Thursday, April 9, 2015

Motel 6 kind of has a point..

The whole "we'll leave the light on for you" is completely underestimated. I hate that it belongs to some shitty ass motel that breeds cockroaches in the walls. 
Nothing says home to me the same way that a lit porch light does at some ungodly hour. It has this gentle way of saying: Someone thought of you- you belong here and even though it's dark and quiet inside and we all went to bed- we kept the house awake to greet you and even though you can't ring the bell and have a proper greeting, you won't struggle to find the right key and unlock the door. 

I seem to be in a long standing transition period. I have two homes. One I was born into and my heart will never leave and another that looks like a small pile of building blocks, but feels like a castle. Both are filled with people who leave a parking spot open and the light on, even though I can change my mind on a whim and may or may not be coming home at all. 
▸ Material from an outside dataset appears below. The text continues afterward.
# Simulated properties of Li4Fe2SnBr14, polymorph S271

The nominal charges in Li4Fe2SnBr14 are Li +1, Fe +3, Sn +4 and Br -1. A structure search gave the polymorphs and their orderings their names. “The learned potential” is the interatomic potential of that search. Our DFT code, like VASP, is a plane-wave DFT code. r²SCAN+EpsX is a hybrid whose share of exact exchange is set by the crystal's calculated ε∞. These logs supplement a report on the compound, whose other calculations supply the inputs that aren't derived here.

S271, an ordered state, as relaxed in r²SCAN+rVV10 with no U, in fractional coordinates:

I took this picture at 3am. I can see my dad doing his regular security check around our house and very intentionally turning off all the lights, except the one for me. My parents may chat about how they worry about me driving at this time a night, but they don't know how easy it is for me to always find my way home.
Story within the story [inception story]:
As a bonus. my irrational fear of the coyotes that live next to my parents home is more easily conquered when the lights are on. I don't have to pep-talk myself to get out of the car for as long. For years and years, I was telling my parents that animals lived on the adjacent property. I've seen countless rodents, deer and the same creepy beady-eyed coyotes over and over without anyone believing that I was seeing them (made me feel crazy for the better part of a year). Even when I hit a deer right outside our neighborhood, my mother thought I was full of it. To be fair, I was raised in a very residential area and this tiny forest seems to be the only breeding area in town.   

3am and the surrounding hours is no longer an unusual time for me. Between my job and school and some serious sleep anxiety- I seem to be up in the wee hours of the morning, more often than not. I do appreciate my personal time and to be honest I get a lot done. I feel most creative and motivated between midnight and 4, but after a bad shift or bad dream, it's not like you can just phone a friend. I catch myself drafting texts I can't send and reaching for human connection on social media, which can't be healthy. When my mind is racing, it would be nice to be able to connect, but most people would think I was a completely out of mind if I just call them for a chat at 2 'o' clock in the morning and waking the bear that sleeps in my bed is also just as cruel.

Oh, but the bear did me proud over the holidays. The whole "leaving on of the lights" is exponentially increased over the holidays, probably because there are SO MANY MORE lights to be left on! If Christmas lights don't make you tear up, I feel sorry for you, because you my friend are missing the point. Coming home to this after getting my ass handed to me at work and opening the door to find the love of my life snoozing on the couch, felt more like coming home for Christmas than any carol could ever describe. 

So, when the world is quiet and I finally reach where I'm meant to be, I hear someone deciding to switch on the light for me. If you can't be the light that greets your family at the door, I encourage you to "waste" the electricity to leave the beacon on. If you are ever alone and come home to a nightlight, or even better, someone you love sleeping on a piece of furniture that is not a bed, don't see it as it is, see that someone or something waited up, just for you.

loving the light -that one girl 

"And if you say we'll be alright
I'll follow you into the light.."
I've listened to this song so very many times when driving between my two homes.